Outdated Security Threatens Web Commerce
By John Markoff December 30, 2008, 10:15 am
UPDATED 11:48 a.m.: Added more information about a 2001 certificate problem that involved Microsoft.
A team of United States and European computer security researchers have used a cluster of several hundred Sony PlayStation 3 video-game machines to exploit a basic weakness in the software system used to protect commercial transactions made via the Internet.
The attack is possible because a handful of commercial organizations that provide components of the basic security infrastructure of the Internet are using an older security technology - despite years of warnings that it is now potentially obsolete. The flaw would make it possible for a criminal to redirect a Web surfer to a fake bank or online merchant without being detected by the security mechanism embedded in today's Web browsers. It could also be used to subvert e-mail communications and other applications that use cryptographic software for authentication and security.
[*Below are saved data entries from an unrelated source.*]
## Sn2TiSe3S3 (C2/c)
ML-r²SCAN+rVV10 results
compression modulus: 33.2 GPa

## Bi2AlGa3Y3 (P-62m)
ML-r2SCAN meta-GGA results
compression modulus: 63 GPa

## LaScNi2Al4 (Amm2)
ML-r2SCAN meta-GGA results
compression modulus: 92 GPa

## RbPaI2Br8 (P-1)
ML-r²SCAN+rVV10 results
compression modulus: 10.6 GPa

## BeSe2O4 (Pnma)
ML-r²SCAN+U results
compression modulus: 42.4 GPa

## RuSn9Sc4Hf2Ca6 (Pmmn)
ML-r2SCAN meta-GGA results
compression modulus: 58 GPa

## Ag2Hf5La (I4/mmm)
ML-r2SCAN meta-GGA results
compression modulus: 90 GPa

## BaHgTe2 (Pna21)
ML-r²SCAN+rVV10 results
compression modulus: 26.7 GPa

## Ca3Se2S (Cc)
ML-r²SCAN+rVV10 results
compression modulus: 36.2 GPa

## Sr2YSb5Pt (C2/m)
ML-r²SCAN+rVV10 results
compression modulus: 55 GPa

## MoP2O7 (P21)
ML-r²SCAN+U results
compression modulus: 64 GPa

## Bi8AlTl7 (F-43m)
ML-r²SCAN+rVV10 results
compression modulus: 32.7 GPa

The demonstration underscores that the commercial infrastructure of the Internet, as well as its privacy and security, are based on an advanced branch of mathematics that in the future may become vulnerable to more powerful computing systems and more clever attackers.
Today's browsers display a tiny image of a padlock when a user has a secure connection to a Web site. This is intended to provide evidence that the Web site is legitimate, as the browser and the site exchange digital certificates provided by a certificate authority - a trusted third party.
Researchers have proved they can create fake certificates that will be accepted by the security system.